Food security programs such as agricultural training and food banks sustain the nutritional needs of communities through all seasons and any unforeseen environmental challenges.

Sixteen of Benin’s 18 epicenters have food banks with a holding capacity around 20,000 kilograms of food on average. The food bank creates a buffer against famine, and a place for crops to be stored, so they do not need to be sold immediately. Warrantage programs allow the farmers to save their crops until a better time to sell and, at the same time, use them as collateral for small loans. Twelve of the epicenters have such warrantage programs in place.
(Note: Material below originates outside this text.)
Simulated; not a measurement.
{"formula": "Y6MoSb2", "space_group": "P-62m", "property": "electric field gradients and quadrupole couplings", "method": {"name": "r²SCAN+rVV10", "program": "dft", "known_error": "In our tests on 74 crystals, none a known magnet or with a U, 83 quadrupole couplings lay typically 10% from the measured ones, but small ones can be far off, and in four salts with nearly degenerate d orbitals Fe's Mössbauer splittings were mostly 1.6 to 3 times too large."}, "notes": ["The gradients are for atoms at rest. Vzz is the tensor's principal value of largest size. A coupling is the size of eQVzz/h, for the isotope's tabulated quadrupole moment Q (Stone, IAEA, INDC(NDS)-0833, 2021). A site's number counts its element's sites in the structure's order.", "Spin–orbit coupling is left out, which can move the gradients at and beside Sb. In our tests it moved some heavy elements' by next to nothing, and Bi's in Bi₂Se₃ by over half.", "The gradients are those of the magnetic state, whose order, uneven filling of the orbitals or slight distortion can give a site a gradient or an asymmetry that the structure's symmetry forbids. Where it makes a site's atoms differ, the largest is given. An NQR line leaves out the hyperfine field of that order, which would split it."], "caution": "Some of these results are doubtful; see the notes after them.", "values": {"sites": {"Y1": {"Vzz_1e21_V_per_m2": -5.72, "asymmetry": 0.08}, "Y2": {"Vzz_1e21_V_per_m2": -1.53, "asymmetry": 0.78}, "Mo": {"Vzz_1e21_V_per_m2": 7.38, "asymmetry": 0.0, "isotope": "95Mo", "quadrupole_coupling_size_MHz": 3.93, "highest_NQR_line_MHz": 1.18}, "Sb": {"Vzz_1e21_V_per_m2": -0.5, "asymmetry": 0.0, "Vzz_axis": "along c", "isotope": "121Sb", "quadrupole_coupling_size_MHz": 6.59, "highest_NQR_line_MHz": 1.98}}}, "structure": {"cell": {"a": 8.149, "c": 4.346}, "sites": [["Y", "3f", 0.4019, 0, 0], ["Y", "3g", 0.7609, 0, 0.5], ["Mo", "1a", 0, 0, 0], ["Sb", "2d", "1/3", "2/3", 0.5]], "relaxed_in": "r²SCAN+rVV10", "starting_structure": "a guess, made by putting other elements into another crystal's structure, and relaxing or resizing it with learned potentials"}, "ground_state": {"method": "r²SCAN+rVV10", "program": "dft", "energy_above_hull_meV_per_atom": 41, "magnetic_order": "ferrimagnetic"}, "notes_on_the_results": {"notes": ["By Löwdin's projections, Sb's p orbital along the axis of Vzz holds 1.34 electrons, and the two across it 1.32 each on average. These counts move charge from anions to cations, so they compare only between sites with like neighbours, and to about 0.03 electron. In our tests an imbalance of under 0.2 electron followed the gradient poorly.", "At Y1, Y2 and Mo, a coarser mesh of k-points may change the gradient by up to a quarter, or by 0.04 × 10²¹ V/m² where it is small.", "The remaining notes are on the crystal's structure and ground state.", "DFT often gives a metal weak moments that the real one lacks, so this one's may not be real."]}, "run_times": {"this_property": ["r²SCAN+rVV10 single point with electric field gradients, 2 runs (9 atoms, spin-polarised): 81 s (960 k-points) and 2.4 min (1,900 k-points) on 16 vCPUs (AMD EPYC).", "r²SCAN+rVV10 single point (9 atoms, 432 k-points, spin-polarised): 57 s on 16 vCPUs (AMD EPYC).", "Together these used 74 vCPU-minutes."]}}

The main crops grown in Benin are black-eyed peas, corn, manioc, oil palm, banana, rice, yam, peanuts, tomato, banana, pineapple, soy and sorghum and the harvest is either July and August, or October to January, depending on the epicenter.

Benin also pioneered a food production competition, which provides impetus for the farmers, and results in increased stocks in the food banks. There are 37 active food security animators among the epicenters, and three of the epicenters have a food-processing unit that includes food-processing equipment, such as a corn mill, oil and manioc presses, and the equipment to produce moringa powder. This food processing equipment allows the partners to sell their crops at a higher price in the market.

Seventeen of the epicenters both distribute and subsidize fertilizer (jointly with the government in some cases). Kissamey and Kpinnou Epicenters use sprinklers to irrigate, and Dékpo uses flexible pipes.

Partners in all of the epicenters participate in animal husbandry for food and agricultural labor purposes. Sheep, goats and chicken are the most popular animals raised by epicenter partners, followed by pigs and grasscutters, and several epicenters keep bees, snails, rabbits and cows for use in various food and income generating programs.